Wednesday, October 19, 2016

The Power of a Dinner Table written by David Brooks

David Brooks
NY Times







                 The Power of a Dinner Table



Kathy Fletcher and David Simpson have a son named Santi, who went to Washington, D.C., public schools. Santi had a friend who sometimes went to school hungry. So Santi invited him to occasionally eat and sleep at his house.
That friend had a friend and that friend had a friend, and now when you go to dinner at Kathy and David’s house on Thursday night there might be 15 to 20 teenagers crammed around the table, and later there will be
groups of them crashing in the basement or in the few small bedrooms upstairs.
The kids who show up at Kathy and David’s have endured the ordeals of modern poverty: homelessness, hunger, abuse, sexual assault. Almost all have seen death firsthand — to a sibling, friend or parent.
It’s anomalous for them to have a bed at home. One 21-year-old woman came to dinner last week and said this was the first time she’d been around a family table since she was 11.
And yet by some miracle, hostile soil has produced charismatic flowers. Thursday dinner is the big social occasion of the week. Kids come from around the city. Spicy chicken and black rice are served. Cellphones are banned (“Be in the now,” Kathy says).
The kids call Kathy and David “Momma” and “Dad,” are unfailingly polite, clear the dishes, turn toward one another’s love like plants toward the sun and burst with big glowing personalities. Birthdays and graduations are celebrated. Songs are performed.

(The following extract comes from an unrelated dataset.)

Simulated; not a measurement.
{"formula": "BaYCuTe3", "space_group": "Cmcm", "property": "point defect", "of": {"defect": "Mg on Y's site"}, "method": {"name": "r²SCAN+rVV10 supercell at one k-point, searched from several starting structures in PBEsol, corrected for its size, and set against HSE06's band edges", "program": "VASP 6.6.1, with our DFT code for the band edges and the permittivity, and pydefect 0.10.1 for the correction", "known_error": "Twenty-four acceptors' levels were 0.26 eV from measured ones on average, and mostly too deep; formation energies were 0.5 eV off for Schottky and Frenkel pairs, nearly all in halides, and a like calculation of neutral oxygen vacancies was 0.8 eV off."}, "notes": ["Charges from +1 to −1 were calculated, in a supercell of 48 atoms whose images lie 9.9 Å apart. There, at one mean-value k-point, away from Γ, VASP relaxed eight defect structures with PBEsol, and then, with r²SCAN+rVV10, the best at each charge that the defect held. A relaxation stops, often at its first step in the second functional, once it is predicted to gain under 4 meV more in the first or 8 meV in the second, and that gain is counted. One that runs out of steps may have up to 50 meV left. The size correction (after Kumagai and Oba) uses a static permittivity of 13.5 to 17.6 by axis.", "Only the nearest neighbours are listed, so longer bonds may be left out.", "The remaining notes are on the crystal's structure and ground state.", "r²SCAN+rVV10 puts Cu's and Ag's filled d levels too high, so such a compound's gap is typically 0.6 to 1.1 eV too narrow, and can close.", "With spin–orbit coupling a gap in r²SCAN+rVV10 is usually too narrow, so it needn't be nearer the real one than the gap without."], "values": {"host_band_gap_eV": 1.16, "stable_charges": [0, -1], "transition_levels": [{"charges": "0/-1", "above_valence_band_eV": 0.02, "below_conduction_band_eV": 1.14, "kind": "shallow acceptor"}], "formation_energy_with_fermi_level_at_valence_band_top_eV": {"0": 0.62, "-1": 0.65}, "formation_energy_with_fermi_level_in_mid_gap_eV": 0.07, "growth_for_these_energies": {"favours_the_defect": "most", "chemical_potentials_from_elements_at_0_K_eV": {"Mg": -1.97, "Y": -4.4}, "in_equilibrium_with": ["solid Cu₅Te₄ from our own calculations", "solid MgTe from the Materials Project", "solid MgTe₂ from the Materials Project", "solid Ba₂MgTe₃ from Alexandria"]}}, "structure": {"cell": {"a": 4.41, "b": 14.79, "c": 11.355}, "sites": [["Ba", "4c", 0, 0.2507, 0.25], ["Y", "4a", 0, 0, 0], ["Cu", "4c", 0, 0.5334, 0.25], ["Te", "4c", 0, 0.9306, 0.25], ["Te", "8f", 0, 0.3625, 0.5613]], "relaxed_in": "r²SCAN+rVV10", "starting_structure": "a measured one from the Crystallography Open Database"}, "ground_state": {"method": "r²SCAN+rVV10", "program": "our DFT code", "energy_above_hull_meV_per_atom": 0, "magnetic_order": "none"}, "notes_on_the_results": {"notes": ["Aligned by the mean electrostatic potential, HSE06's valence-band top lies 0.36 eV below r²SCAN+rVV10's, and its conduction-band bottom 0.06 eV above r²SCAN+rVV10's, whose gap is 0.74 eV with the supercell's settings. These values leave out spin–orbit coupling, which narrows the ground state's gap by 0.19 eV. Unless it is said below, a deep level stays put while those edges move, so its depth changes by that edge's shift.", "The level (0/−1) is shallow: no deeper state of its hole was found by a search that began in PBEsol, and a hydrogen-like model with a calculated band mass of 0.41 free-electron masses binds it by roughly 0.023 eV.", "At a charge of −1, it has 6 Te at 2.89 to 3.04 Å and 4 Cu at 3.71 Å, where Y had 6 Te at 3.02 to 3.08 Å and 4 Cu at 3.63 Å.", "With the Fermi level less than 0.52 eV below the conduction-band bottom its energy is below zero, so it would form until it had pushed the Fermi level back."]}, "run_times": {"this_property": ["Our DFT code, r²SCAN single point, 2 runs (12 atoms): 10 s (24 k-points) and 18 s (120 k-points) on 4 vCPUs (AMD EPYC).", "Our DFT code, r²SCAN single point with band energies (12 atoms, 80 k-points, bands at 82 k-points): 15 s on 16 vCPUs (AMD EPYC).", "Our DFT code, r²SCAN single point with band energies (12 atoms, 80 k-points, bands at 17 k-points): 11 s on 4 vCPUs (AMD EPYC).", "Our DFT code, HSE06 single point with band energies (12 atoms, 48 k-points, bands at 1 k-point): 3.0 min on 16 vCPUs (AMD EPYC).", "Our DFT code, HSE06 single point (12 atoms, 48 k-points): 2.6 min on 16 vCPUs (AMD EPYC).", "Our DFT code, r²SCAN single point with band energies (12 atoms, 81 k-points, bands at 4 k-points): 20 s on 4 vCPUs (AMD EPYC).", "Our DFT code, r²SCAN DFPT Γ-point phonons, permittivity and Born charges with their ground state (12 atoms, 80 k-points, 605-point k-mesh for the density and further k-points of its own for the field's response): 2.7 min on 16 vCPUs (AMD EPYC).", "pydefect, finite-size charge corrections, 7 runs: 2 to 4 s each on 4 vCPUs (AMD EPYC), summing to 21 s.", "Its runs, timed or not, include those on the perfect crystal, and any on an element, but not those behind its hull of competing phases."]}}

I started going to dinner there about two years ago, hungry for something beyond food. Each meal we go around the table, and everybody has to say something nobody else knows about them.
Each meal we demonstrate our commitment to care for one another. I took my daughter once and on the way out she said, “That’s the warmest place I can ever imagine.”

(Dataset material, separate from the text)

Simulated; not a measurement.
{"formula": "La2Ru3Ga9", "space_group": "Cmcm", "property": "relaxed structure and formation energy", "method": {"name": "r²SCAN", "program": "dft", "known_error": "On alloys and other crystals with few anions or none in our tests, it missed measured formation enthalpies by 0.05 eV per atom and volumes by 1.5% on average. Its competing phases and elements may have used any of our builds. Put on one zero, their energies agreed within 0.13 meV per atom in nine of ten, but about one magnetic run in fifty ended in another state."}, "notes": ["A learned potential took the relaxation's first steps, and DFT finished it. No distortion of lower symmetry was looked for, except any that an order of spins or orbitals brings, so the crystal may be unstable against one.", "The hull is built from a list of measured and predicted phases of these elements, in the same method. Most of those were relaxed by a learned potential and then loosely by DFT, which in a few left the potential's cell as it was.", "In our tests the cohesive energies of 22 transition metals missed by 0.4 eV per atom on average, and a compound carries its elements' errors in proportion.", "The states at the Fermi level are averaged over about 0.1 eV.", "A label such as Ru1 counts that element's sites, in the structure's order.", "The formation energy is relative to double hcp La, hcp Ru and α-Ga.", "Our list of phases has no other structure of this formula, so none was compared.", "The relaxed crystal is itself among the listed phases, one from the Materials Project."], "values": {"formation_energy_eV_per_atom": -0.564, "energy_above_hull_meV_per_atom": 26, "cohesive_energy_eV_per_atom": 4.3, "band_gap_eV": 0.0, "states_at_fermi_level_per_eV_per_atom": 0.49, "unenhanced_sommerfeld_coefficient_mJ_per_K2_per_mol_of_atoms": 1.16, "density_g_per_cm3": 8.16, "volume_Å3_per_atom": 17.57, "magnetic_order": "none", "dimensions_of_bonding": 3, "is_polar": false, "nearest_neighbours_Å": {"Ru–Ga": 2.58, "Ga–Ga": 2.65, "La–Ga": 3.11}, "neighbours": {"La": "11 Ga at 3.11 to 3.19 Å and 6 Ru (4 at 3.48 and 2 at 3.59 Å)", "Ru1 and Ru2": "8 Ga at 2.58 to 2.71 Å and 4 La at 3.48 to 3.59 Å", "Ga1": "6 Ga (2 at 2.68 and 4 at 2.76 Å), 2 Ru at 2.71 Å and 2 La at 3.12 Å", "Ga2": "3 Ru (2 at 2.62 and 1 at 2.68 Å), 5 Ga (1 at 2.65, 2 at 2.74 and 2 at 2.87 Å) and 2 La at 3.17 Å", "Ga3": "6 Ga at 2.68 to 2.87 Å, 2 Ru at 2.69 Å and 2 La at 3.11 and 3.13 Å", "Ga4": "3 Ru (2 at 2.58 and 1 at 2.60 Å), 5 Ga at 2.74 to 3.05 Å and 3 La (1 at 3.14, 1 at 3.16 and 1 at 3.19 Å)"}, "lowest_mixture_of_other_formulas": [{"formula": "RuGa2", "space_group": "Fddd", "share_of_atoms": 0.536, "formation_energy_eV_per_atom": -0.439, "structure_is_from": "the Materials Project"}, {"formula": "LaGa2", "space_group": "P6/mmm", "share_of_atoms": 0.321, "formation_energy_eV_per_atom": -0.819, "structure_is_from": "the Materials Project"}, {"formula": "LaRuGa2", "space_group": "Pnma", "share_of_atoms": 0.143, "formation_energy_eV_per_atom": -0.643, "structure_is_from": "OQMD"}], "energy_above_that_mixture_meV_per_atom": 26}, "structure": {"cell": {"a": 12.914, "b": 7.657, "c": 9.948}, "sites": [["La", "8g", 0.1622, 0.1627, 0.25], ["Ru", "4a", 0, 0, 0], ["Ru", "8e", 0.3245, 0, 0], ["Ga", "4c", 0, 0.86, 0.25], ["Ga", "8f", 0, 0.3425, 0.0546], ["Ga", "8g", 0.104, 0.5565, 0.25], ["Ga", "16h", 0.1614, 0.1772, 0.5703]], "relaxed_in": "r²SCAN", "before_relaxation": {"source": "a calculated one from the Materials Project", "space_group": "Cmcm", "cell": {"a": 12.919, "b": 7.661, "c": 9.941}, "sites": [["La", "8g", 0.1619, 0.1633, 0.25], ["Ru", "4a", 0, 0, 0], ["Ru", "8e", 0.3246, 0, 0], ["Ga", "4c", 0, 0.8604, 0.25], ["Ga", "8f", 0, 0.342, 0.0539], ["Ga", "8g", 0.1041, 0.5568, 0.25], ["Ga", "16h", 0.1618, 0.1769, 0.5707]]}}, "notes_on_the_results": {"notes": ["No lower state came from starting with parallel or opposed spins."]}, "run_times": {"relaxation_and_ground_state": ["The learned potential PET-MAD, first guess at the structure, which DFT may not use (28 atoms): 14 s on 4 vCPUs (AMD EPYC).", "r²SCAN single point (28 atoms, 3×3×3 k-mesh, spin-polarised): 57 s on 4 vCPUs (Intel Xeon).", "r²SCAN single point, 12 runs: from 12 s (28 atoms, 72 k-points, light settings) to 1.7 min (28 atoms, 72 k-points, spin-polarised, light settings) on 16 vCPUs, summing to 7.4 min.", "r²SCAN relaxation (28 atoms, 96 k-points, 5 steps): 41 s on 16 vCPUs (Intel Xeon).", "r²SCAN single point with band energies (28 atoms, 96 k-points, bands at 106 k-points): 72 s on 16 vCPUs (Intel Xeon).", "Together these used 2.6 vCPU-hours."]}}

During this election season of viciousness, vulgarity and depravity, Thursdays at Kathy and David’s has been a weekly uplift, and their home a place to be reminded of what is beautiful about our country and what we can do to bring out its loveliness.
The kids need what all adolescents need: bikes, laptops and a listening heart. “Thank you for seeing the light in me,” one young woman told Kathy after a cry on the couch. David and Kathy have set up a charitable organization called AOK, for All Our Kids, to help each of the kids come into his or her own fullness. Four started college this year, and one joined City Year, the national service organization.

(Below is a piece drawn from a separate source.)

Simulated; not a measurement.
{"material": "amorphous Ge₁₄Te₅₀Se₃₆", "nominal_atomic_percent": {"Ge": 14.0, "Se": 36.0, "Te": 50.0}, "how_its_cells_were_made": "A learned potential (a NEP) cooled 6 melts of about 100 atoms (starting temperature 1200 K) at 0.7 K/ps, under 0.3 GPa, and another, PET-MAD, annealed them. VASP, in r²SCAN+rVV10 without spin, then relaxed each glass's atoms and volume at 0 K. The melts were cooled under a load, which was chosen to bring six trial glasses near their measured densities. So fast a quench leaves more disorder than a real glass has, and the composition may really crystallise or unmix.", "caution": "Some of these results are doubtful; see the notes after them.", "cell": "Number 4 of 6. One cell's values scatter about the glass's.", "atoms_in_the_cell": {"Ge": 14, "Se": 36, "Te": 50}, "structure": {"method": "A learned potential's quench, last relaxed in r²SCAN+rVV10 by our DFT code.", "cubic_cell_side_angstrom": 15.031, "positions_angstrom": {"Ge": [[2.74, 11.71, 6.19], [5.48, 7.23, 1.62], [3.94, 9.82, 0.66], [1.14, 5.42, 10.43], [4.09, 7.24, 11.29], [14.19, 5.19, 7.2], [3.76, 0.17, 7.2], [2.19, 12.16, 14.64], [2.71, 4.67, 0.83], [11.68, 7.49, 13.51], [3.84, 3.66, 11.97], [11.79, 7.32, 5.57], [6.6, 6.63, 8.87], [3.14, 14.39, 3.66]], "Se": [[14.05, 4.71, 11.29], [10.83, 8.01, 3.53], [2.22, 0.26, 8.97], [11.61, 5.15, 13.96], [1.81, 7.09, 11.98], [0.57, 13.18, 1.0], [5.52, 14.25, 3.41], [2.68, 1.03, 5.26], [5.61, 1.4, 7.99], [4.39, 12.15, 0.54], [13.39, 10.73, 4.39], [5.29, 5.49, 12.38], [7.93, 2.45, 14.24], [2.02, 12.32, 4.03], [13.5, 5.75, 5.01], [4.24, 7.01, 8.96], [3.62, 4.57, 6.15], [0.8, 11.56, 7.65], [1.9, 3.33, 2.62], [12.63, 10.95, 14.21], [7.89, 7.59, 10.54], [4.62, 12.97, 6.93], [1.78, 9.8, 14.7], [2.31, 13.16, 12.48], [5.06, 4.92, 1.3], [1.6, 6.71, 0.9], [5.13, 1.66, 11.8], [5.59, 8.48, 14.61], [7.3, 4.34, 8.91], [3.61, 9.52, 6.09], [2.58, 3.61, 9.96], [11.08, 8.16, 11.32], [4.16, 8.79, 2.81], [0.43, 3.26, 7.25], [13.91, 8.01, 14.13], [7.61, 7.26, 2.72]], "Te": [[13.93, 2.06, 11.2], [8.82, 4.87, 10.93], [9.36, 1.99, 10.85], [12.05, 5.28, 8.92], [8.52, 1.74, 3.04], [9.43, 1.95, 6.39], [11.9, 1.81, 12.98], [11.24, 13.83, 9.21], [12.53, 1.81, 2.65], [5.52, 1.6, 14.32], [12.81, 14.15, 3.11], [7.58, 11.62, 12.44], [8.29, 6.62, 13.89], [0.1, 14.39, 7.69], [8.56, 5.28, 1.43], [14.17, 5.57, 0.07], [13.59, 1.49, 6.59], [5.79, 1.78, 3.07], [8.59, 10.75, 8.35], [0.79, 6.92, 8.29], [1.9, 0.25, 1.52], [6.82, 7.33, 6.34], [11.31, 6.1, 1.85], [13.78, 2.14, 0.24], [13.91, 10.94, 11.91], [9.45, 12.6, 5.3], [1.4, 8.37, 5.41], [10.93, 11.14, 9.77], [7.64, 0.02, 6.92], [1.57, 10.05, 9.57], [12.75, 9.54, 6.56], [9.68, 8.8, 14.66], [7.72, 11.24, 1.75], [0.1, 9.25, 3.18], [4.28, 11.06, 9.64], [6.11, 4.78, 5.61], [12.27, 13.71, 6.62], [11.53, 13.21, 14.46], [13.2, 7.8, 9.89], [11.18, 2.05, 8.68], [8.96, 0.49, 0.53], [2.06, 3.21, 13.81], [7.1, 12.51, 9.9], [4.71, 9.72, 11.99], [10.23, 12.98, 2.55], [7.29, 11.05, 4.38], [10.07, 6.17, 7.14], [9.45, 13.76, 12.66], [2.26, 5.41, 4.19], [14.87, 13.49, 11.99]]}}, "density": {"method": "The volume that VASP's r²SCAN+rVV10 gave after the learned potential's quench.", "known_error": "It was about 4% under the measured density in 32 chalcogenide glasses and films.", "g_per_cm3": 5.01}, "thermal_conductivity": {"method": "Calculated by the harmonic theory of Allen and Feldman, in r²SCAN+rVV10 without spin, by our plane-wave PAW DFT code. That relaxed the cell's atoms again at its volume, to 0.003 eV/Å, and found its force constants by perturbation theory, at 300 eV and Γ. They were interpolated to 4×4×4 wavevectors. The long-ranged forces of the Born charges are left out in this cell, where the filled and empty levels at that k-point, which may be a defect's, lie within 0.5 eV, and the levels there are smeared by 0.05 eV. A mode's diffusivity sums its couplings to the others by the heat flux, and we gave that sum's delta function a Gaussian's standard deviation of 0.3 meV, which is four spacings of the lower half of the modes. The modes have Bose–Einstein statistics, and the structure is frozen at every temperature. Anharmonicity, the long free paths of sound waves, any electrons' heat and a film's interfaces are left out.", "known_error": "It usually reads low, and it failed its check on changes. For about 35 chalcogenide glasses and films at room temperature, it gave a median of about 0.75 of the measured value, and 0.6 to 1.15 for eight in ten. Most bulk selenides read about 0.7, as did Ge₂Sb₂Te₅, the best-measured film, while one laboratory's films and two Te-rich glasses mostly read high. It followed the changes among bulk Ge–Ga–Se glasses, but among like tellurides it did worse than assuming none. Other temperatures are unchecked, and many such glasses soften or crystallise below 600 K.", "cautions": ["Some of these results are doubtful; see the notes after them."], "at_300_k_w_per_m_k": 0.127, "along_x_y_and_z_at_300_k_w_per_m_k": [0.143, 0.108, 0.129], "by_temperature_w_per_m_k": {"100 K": 0.12, "150 K": 0.124, "200 K": 0.126, "250 K": 0.126, "300 K": 0.127, "400 K": 0.127, "500 K": 0.127, "600 K": 0.127}, "notes_on_the_results": {"cautions": ["In this cell, some interpolated modes away from Γ are imaginary, and are left out."]}}, "notes_on_the_results": {"caution": ["Some or all of this glass's cells have partly unmixed, into domains about as wide as a cell. So the values can depend on the cell's size, and needn't be a uniform glass's. "]}, "run_times": ["r²SCAN+rVV10 relaxation, perturbation theory and Allen–Feldman sums in our DFT code (100 atoms): 2,845 s on 16 vCPUs (AMD EPYC)."]}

Poverty up close is so much more intricate and unpredictable than the picture of poverty you get from the grand national debates. The kids can project total self-confidence one minute and then slide into utter lostness the next.
The college application process often seems like a shapeless fog to them; nobody’s taught them the concrete steps to move along the way. One young woman lied on her financial aid forms because she didn’t want to admit that her father was dead, her mother was on drugs — how messed up her home life actually was.